The virtual dictator of European painting during the first two decades of the nineteenth century was the French neoclassicist Jacques Louis David (1748-1825). David became a baron and court painter under Napoleon, then was exiled by the restored Bourbons. No matter how revolutionary the subject, David employed traditional neoclassical techniques, stressing form, line, and perspective.
Romanticism, Reaction, and Revolution
Romantic musicians, like romantic poets, sought out the popular ballads and tales of the national past; they also sought to free their compositions from classical rules. Composers of opera and song turned to literature: Shakespeare’s plays, Scott’s novels, Byron’s poetry, and the poems and tales of Goethe and Pushkin.
The romantics’ enthusiasm for the Middle Ages in general and for the earlier history of their own nations in particular linked the universal (nature) to the particular (the nation-state). Nationalism was an emotional, almost mystical force.
The romantic return to the national past, though intensified by French expansionism, had begun before 1789 as part of the repudiation of the Enlightenment. The pioneers of romanticism tended to cherish what the philosophes detested, notably the Middle Ages and the medieval preoccupation with religion.

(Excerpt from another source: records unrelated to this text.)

SrNbO2N (space group P4mm) by r²SCAN → field gradient Vzz (N) -3.64 ×10²¹ V/m², field gradient's asymmetry (N) 0.00, quadrupole coupling size (N) 1.80 MHz, highest NQR line (N) 1.35 MHz
Pd12Au3Sb (space group P4/mmm) by r²SCAN → field gradient Vzz (Sb) -4.01 ×10²¹ V/m², field gradient's asymmetry (Sb) 0.00, quadrupole coupling size (Sb) 52.6 MHz, highest NQR line (Sb) 15.8 MHz
ZrNbNiP (space group P21/m) by r²SCAN → field gradient Vzz (P) 1.02 ×10²¹ V/m², field gradient's asymmetry (P) 0.01
Y2Ga (space group Pnma) by r²SCAN → field gradient Vzz (Ga) -1.35 ×10²¹ V/m², field gradient's asymmetry (Ga) 0.18, quadrupole coupling size (Ga) 5.59 MHz, highest NQR line (Ga) 2.81 MHz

Simulation summary

When MnFePtNi5 (space group P4/mmm) (-1.5% biaxial strain in the (100) plane, other dimensions held) is calculated with MACE-MPA-0 (machine-learned potential), the strain energy is 7.828 meV per atom and the avg. in-plane stress (+ = tension) is -7.323 GPa. We ran PET-OMat-S+D3(BJ) (machine-learned potential) on Na2Sb4O11 (space group R-3c) (+2% biaxial strain in the (10-10) plane, other dimensions held) and found that its strain energy is 9.256 meV per atom and its avg. in-plane stress (+ = tension) is 5.846 GPa.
First-principles data

Q: What does r2SCAN+rVV10 give for the (110) face of Pb1 S1 Sn1 Te1 [P2₁/m] (11.0 Å film)?
A: The theoretical smallest direct gap is 1.133 eV.

Task: estimate the DFT-r2SCAN result for the (10-10) face of Cr1 N1 Ta1 [P31m] (13.1 Å film) (remark: doubtful).
Answer: magnetic moment 0.39 μB per atom

Task: estimate the DFT-PBEsol result for Ca1 Ir2 O6 [P-31m] (remark: doubtful).
Answer: shear modulus (Hill average) 41.39 GPa, Young's modulus (Hill average) 109.5 GPa, elastic constant C11 221.9 GPa, elastic constant C12 134.2 GPa, elastic constant C13 67.37 GPa and elastic constant C33 91.48 GPa

Task: estimate the MACE-MPA-0 (machine-learned potential) result for O7 S1 Sc4 Sr2 [C2/m].
Answer: shear modulus (Hill average) 61.10 GPa, Young's modulus (Hill average) 156.0 GPa, highest zone-centre vibration of the computed cell 609.0 cm⁻¹, energy of mixing from SrSc2O4 and SrSc2S4 in the Cmcm structure 26.82 meV/atom, Poisson's ratio (Hill average) 0.276 and longitudinal speed of sound in a polycrystal 6.796 km/s

Task: estimate the mBJ result for a Mg-on-Si substitution (Mg_{Si}) in Hf1 O4 Si1 [I4₁/amd] (1 in 6).
Answer: net spin moment of the cell 2 μB and largest spin moment on one atom 0.427 μB

Q: What does DFT-HSE06 give for Ag2 Cd1 S2 Se2 Si1 [Fmm2]?
A: The theoretical band gap is 1.53 eV.

Task: estimate the MS-B86bl result for a Mg-on-Zn substitution (Mg_{Zn}) (site 1 of 2) in Sr1 Zn3 [Pmmn] (8.33% Mg).
Answer: density of states within about 0.4 eV of the Fermi level 0.473 states/eV per atom

Task: estimate the PET-OMat-S (machine-learned potential) result for the (11-20) face of Hf2 S1 [P-3m1] (5.1 Å film).
Answer: surface energy 1.57 J/m²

Romanticism is best revealed through literature. Literary romanticism may be traced back to the mid-eighteenth century—to novels of “sensibility” like Rousseau’s La Nouvelle Héloïse and to the sentimental “tearful comedies” of the French stage. In the 1770s and 1780s a new intensity appeared in the very popular works of the German Sturm and Drang, for example, Goethe’s morbidly sensitive Sorrows of Young Werther, and The Robbers, a drama of social protest by J. C. E von Schiller (1759-1805).
The romantic period (usually dated 1780 to 1830) was one in which political and cultural thought showed such a varied concern for tradition that many historians dispute that there was sufficient unity of thought to refer to a “movement” at all. Moreover, writers of “the romantic school” in Germany were quite different from writers in England or France at the same time; the various romantic thinkers tended to be united by what they disliked more than by what they liked.
The origins of the Modern West lay in the French Revolution, and the rising nationalism stimulated by it and by the conquests of Napoleon.
They lay also in the developments of the short, intense period between the Congress of Vienna and the wave of revolutions that moved across Europe in 1848. During this time and into the 1880s, the industrial revolution was also transforming Western societies, especially Britain, Germany, and the United States.